A unemployed man trying to stop Manners Mall from becoming a bus-only road says his dole has been cut after he admitted he had no intention of getting a job.
Activist Benjamin Easton, 49, also revealed he had not had a job interview since he went on the dole nearly three years ago.
He met Work and Income for a work test yesterday after telling The Dominion Post he was on the benefit deliberately so he could bring the "people's challenge to the courts" and that he was "perfectly capable of earning".
Mr Easton said last night he had received a letter from Work and Income telling him he did not meet eligibility criteria and his benefit had been stopped as of yesterday.
His $70 weekly accommodation supplement would continue.
The Social Security Act states that anyone receiving the dole has an obligation to look for work and be available to work.

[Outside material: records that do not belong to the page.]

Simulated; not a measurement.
{"formula": "YCuO2", "space_group": "R-3m", "property": "vacancy", "of": {"defect": "O vacancy", "charge": 0}, "method": {"name": "r²SCAN supercell, relaxed in a fixed cell", "program": "dft", "known_error": "In 25 pure metals the vacancy's energy was 0.3 eV from the measured one on average and up to 1.1 eV off, and O's in twelve oxides 0.8 eV and up to 1.9; no alloy or metallic compound was checked, and of magnetic compounds only two oxides, whose O vacancies were 0.3 and 0.9 eV too high."}, "notes": ["It is in a supercell of 60 atoms that repeats every 10.5 Å.", "In the compound the chemical potential of O is at most its element's, and wherever it is lower, the vacancy costs less by as much.", "Only the neutral defect was calculated, though in a crystal with a gap a charged one may cost less.", "The remaining notes are on the crystal's structure and ground state.", "r²SCAN binds monovalent Cu in oxides too weakly against divalent Cu and the metal, by about 0.1 eV for each Cu atom in our test against measurement. So it makes Cu₂O unstable against CuO and Cu, though the real one is stable.", "r²SCAN puts Cu's and Ag's filled d levels too high, so such a compound's gap is typically 0.8 to 1.5 eV too narrow, and can close."], "structure": {"cell": {"a": 3.533, "c": 17}, "sites": [["Y", "3a", 0, 0, 0], ["Cu", "3b", 0, 0, 0.5], ["O", "6c", 0, 0, 0.3936]], "relaxed_in": "r²SCAN", "starting_structure": "a calculated one from the Materials Project"}, "values": {"formation_energy_with_its_atom_put_in_its_element_eV": 5.58, "the_same_with_no_atom_moved_eV": 6.02, "element_as": "O₂ molecules", "change_of_net_moment_muB": 0.0}, "ground_state": {"method": "r²SCAN", "program": "dft", "energy_above_hull_meV_per_atom": 21, "magnetic_order": "none"}, "notes_on_the_results": {"notes": ["Relaxing moves the nearest atom, Cu, by 0.31 Å inwards.", "The crystal's gap in r²SCAN is 2.92 eV, and the vacancy leaves 2.0 electrons in it, about 0.5 eV above the valence band. Further filled levels lie up to about 0.1 eV above the valence band.", "A learned potential (PET-OMat) gave DFT its first guess, and found no other low minimum by pushing the atoms around this vacancy. From the undistorted crystal, DFT reached the same energy."]}, "run_times": {"this_property": ["The learned potential PET-OMat, relaxations of a supercell with a vacancy (59 atoms, 1 defect position): 41 s on 16 vCPUs (AMD EPYC).", "r²SCAN relaxation in a fixed cell, 3 runs (8 k-points): from 32 s (60 atoms, 5 steps) to 39 s (59 atoms, 5 steps) on 16 vCPUs (AMD EPYC), summing to 1.8 min.", "r²SCAN single point, 6 runs (59 atoms): from 29 s (8 k-points) to 53 s (3×3×3 k-mesh) on 16 vCPUs (AMD EPYC), summing to 4.1 min.", "r²SCAN single point, 2 runs (4 atoms): 7 s (120 k-points) and 12 s (405 k-points) on 4 vCPUs (AMD EPYC).", "Together these used 1.8 vCPU-hours.", "Its runs, timed or not, include those on the perfect crystal, but not any shared ones behind its element's energy."]}}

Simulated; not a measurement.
{"formula": "Nb3CrB7", "space_group": "Cmcm", "property": "surface energy and work function", "of": {"face": "(1 1 3)", "termination": "B, with NbCrB4 at 0.23 Å beneath it as cut"}, "method": {"name": "r²SCAN on a slab", "program": "dft", "known_error": "In our r²SCAN tests on four faces of Fe and Ni, work functions were 0.25 to 1.0 eV too low, and Fe's mean surface energy matched measurement; other magnets' are untested."}, "notes": ["The slab was started in the crystal's magnetic order, and no other was tried at the face.", "The surface stress is rough: in our test on one face of a metal, it went from 0.8 to 1.9 N/m with the mesh and the thickness.", "The moments are sizes, for each element's outermost atoms, however deep those lie. Each is within a sphere whose radius is about 0.4 of its atom's shortest bond, so a change in that bond at the face changes the value by that alone.", "The cut breaks 33.8 Nb–B (2.39 to 2.54 Å), 18.0 Nb–Nb (3.15 to 3.50 Å), 10.6 Cr–B (2.16 to 2.27 Å), 7.4 B–B (1.71 to 1.81 Å) and 6.3 Nb–Cr (2.82 to 2.83 Å) bonds per nm², for the two new faces together.", "The slab is bare and stoichiometric. A learned potential (PET-OMat) chose its cut and starting positions, from which r²SCAN relaxed it. A reconstruction may have been missed, and no other thickness was tried.", "The remaining notes are on the crystal's structure and ground state.", "r²SCAN puts the magnetic metals Cr, Fe and Co too low in energy beside many of their compounds, so one that has been made can seem unstable, most of all where that element is among its competing phases.", "r²SCAN can give a metal moments that are too large, or that the real one lacks, and can choose the wrong order."], "structure": {"cell": {"a": 3.175, "b": 14.369, "c": 8.883}, "sites": [["Nb", "4c", 0, 0.2481, 0.25], ["Nb", "8f", 0, 0.1071, 0.5528], ["Cr", "4c", 0, 0.0474, 0.25], ["B", "4c", 0, 0.4345, 0.25], ["B", "8f", 0, 0.2724, 0.5331], ["B", "8f", 0, 0.3668, 0.6512], ["B", "8f", 0, 0.4852, 0.593]], "relaxed_in": "r²SCAN", "starting_structure": "a calculated one from the Alexandria database", "slab": {"atoms": 110, "thickness_A": 10.7, "surface_cell": {"a": 7.36, "b": 13.02, "gamma": 80.9}}}, "values": {"surface_energy_J_per_m2": 2.35, "work_function_eV": 4.43, "tensile_surface_stress_averaged_over_directions_N_per_m": 3.7, "outer_atoms_move_out_from_slab_middle_A": {"B": -0.04}, "moment_within_spheres_of_topmost_atoms_μB": {"Cr": 1.78}, "their_moment_within_spheres_in_the_crystal_μB": {"Cr": 1.08}}, "ground_state": {"method": "r²SCAN", "program": "dft", "energy_above_hull_meV_per_atom": 1, "magnetic_order": "ferromagnetic"}, "run_times": {"this_property": ["The learned potential PET-OMat, first guess at the structure, which DFT may not use (22 atoms): 8 s on 4 vCPUs (AMD EPYC).", "The learned potential PET-OMat, screening and relaxations of candidate slabs, 5 runs: from 12 s (at most 96 atoms) to 3.0 min (at most 96 atoms, 9 faces) on 16 vCPUs, summing to 10 min.", "r²SCAN relaxation in a fixed cell, 3 runs (spin-polarised, cell with vacuum): from 51 s (44 atoms, 60 k-points, 5 steps) to 6.9 min (110 atoms, 15 k-points, 6 steps) on 16 vCPUs, summing to 12 min.", "r²SCAN single point, 6 runs (spin-polarised): from 68 s (44 atoms, 126 k-points, cell with vacuum) to 6.3 min (110 atoms, 40 k-points, cell with vacuum) on 16 vCPUs, summing to 20 min.", "Together these used 11 vCPU-hours.", "These runs were for 3 cuts of its faces together."]}}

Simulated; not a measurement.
{"formula": "Rb2CoI5", "space_group": "I4mm", "property": "magnetic ground state among collinear orders", "method": {"name": "r²SCAN+U+rVV10 (U = 2.3 eV on Co)", "program": "dft", "known_error": "On oxides and halides with a U in our tests, it told rightly whether a magnet has a net moment or is an antiferromagnet in 158 of 184, missed measured ordered moments by 0.3 μB on average, and gave an order to 10 of 11 that really have none. Its competing phases and elements may have used any of our builds. Put on one zero, their energies agreed within 0.13 meV per atom in nine of ten, but about one magnetic run in fifty ended in another state."}, "notes": ["The moments are spins alone, and a site's is that within a sphere whose radius is about 0.4 of its atom's shortest bond.", "A label such as I1 counts that element's sites, in the structure's order.", "The values with spin–orbit coupling rest on a further run, with no atom moved and the spins started along c. All the others leave it out.", "The polarisation is averaged over about 0.1 eV."], "caution": "Some of these results are doubtful; see the notes after them.", "structure": {"cell": {"a": 8.413, "c": 9.474}, "sites": [["Rb", "4b", 0, 0.5, 0], ["Co", "2a", 0, 0, 0.2031], ["I", "2a", 0, 0, 0.92], ["I", "8c", 0.222, 0.222, 0.2519]], "relaxed_in": "r²SCAN+U+rVV10 (U = 2.3 eV on Co)", "starting_structure": "a guess, made by putting other elements into a known structure and scaling its cell"}, "values": {"magnetic_order": "ferromagnetic", "kind_of_order_is_decided_in_this_method": true, "net_moment_μB_per_formula_unit": 2.0, "magnetisation_T": 0.07, "site_moments_μB": {"Co": 2.41, "I1": -0.11, "I2": -0.05}, "spin_polarisation_at_fermi_level_percent": 99, "whole_band_gap_of_the_insulating_spin_eV": 1.97, "with_spin_orbit": {"sizes_of_spin_moments_μB": {"Co": 2.42}, "net_spin_moment_μB_per_formula_unit": 2.07}, "without_it_on_the_same_k_points": {"sizes_of_spin_moments_μB": {"Co": 2.41}, "net_spin_moment_μB_per_formula_unit": 2.0}, "list_of_orders": [{"order": "parallel spins", "energy_meV_per_magnetic_atom": 0}, {"order": "spins opposed in half of the Co–Co pairs at 7.60 Å", "energy_meV_per_magnetic_atom": 14.1}, {"order": "spins opposed in all of the Co–Co pairs at 7.60 Å", "energy_meV_per_magnetic_atom": 16.5}, {"order": "spins opposed in 3/4 of the Co–Co pairs at 7.60 Å", "energy_meV_per_magnetic_atom": 18.0}]}, "ground_state": {"method": "r²SCAN+U+rVV10", "program": "dft", "energy_above_hull_meV_per_atom": 103}, "notes_on_the_results": {"notes": ["By their coarse meshes of k-points, the list's energies can be several meV off.", "This is the lowest state found from eight collinear starts. The list's distances and energies, per Co, are from rougher runs with fewer k-points, on the structure relaxed from parallel spins. With the two compared states relaxed and with the full k-points, the best other state lies 11.7 meV per Co higher. The list leaves out the state without moments, which lies at +1222.", "The electrons with a U may settle in several states, and this is the lowest that a search found in this cell. The orbitals with a U have less symmetry than the starting structure, and the atoms were free to follow. A run that starts from free atoms' orbitals, with high parallel spins, ends instead in an insulator. That lies 38 meV per atom above the lowest state that a search of the orbitals finds, with both on a starting guess that a learned potential had relaxed and DFT hadn't.", "It is a half-metal, with its gap in the minority spin.", "The crystal comes out as a metal with its U, which suits insulators: a U favours moments, and an order of charges or orbitals that would open a gap can be missed.", "Spin–orbit coupling takes the ground state's density of states at the Fermi level from 0.09 to 0.13 per eV per atom."]}}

Mr Easton said after the meeting that he had no intention of looking for paid work and had not applied for any jobs since going on the dole in 2007. "I am not going to stop doing what I'm doing."
Work and Income deputy chief executive Patricia Reade said all beneficiaries knew of their job-seeking obligations.
"This is a person who has a track record of challenging the system and by his own admission does not want a job."
Social Development Minister Paula Bennett was appalled that Mr Easton had no intention of finding a job despite being on the benefit.
"That's simply not acceptable. It is an abuse of a welfare system designed for people in real need.
We have highlighted Paula Bennett's comment for good reasons. In our exceeding humble opinion, it encapsulates everything that is wrong with the welfare system. We've somehow migrated from helping those in genuine need to providing a lifestyle choice. Successive governments from both sides of the political divide have shied away from making tough political decisions.
Does John Key's government have the political will to overhaul welfare? Bennett is certainly making the right noises, but there's a huge challenge in dismantling a system which is so entrenched. Should National get a second term next year, we would hope that there will be some meaningful reform of the social welfare system. In the meantime, rorters such as Benjamin Eaton are now aware the end of the golden weather is nigh.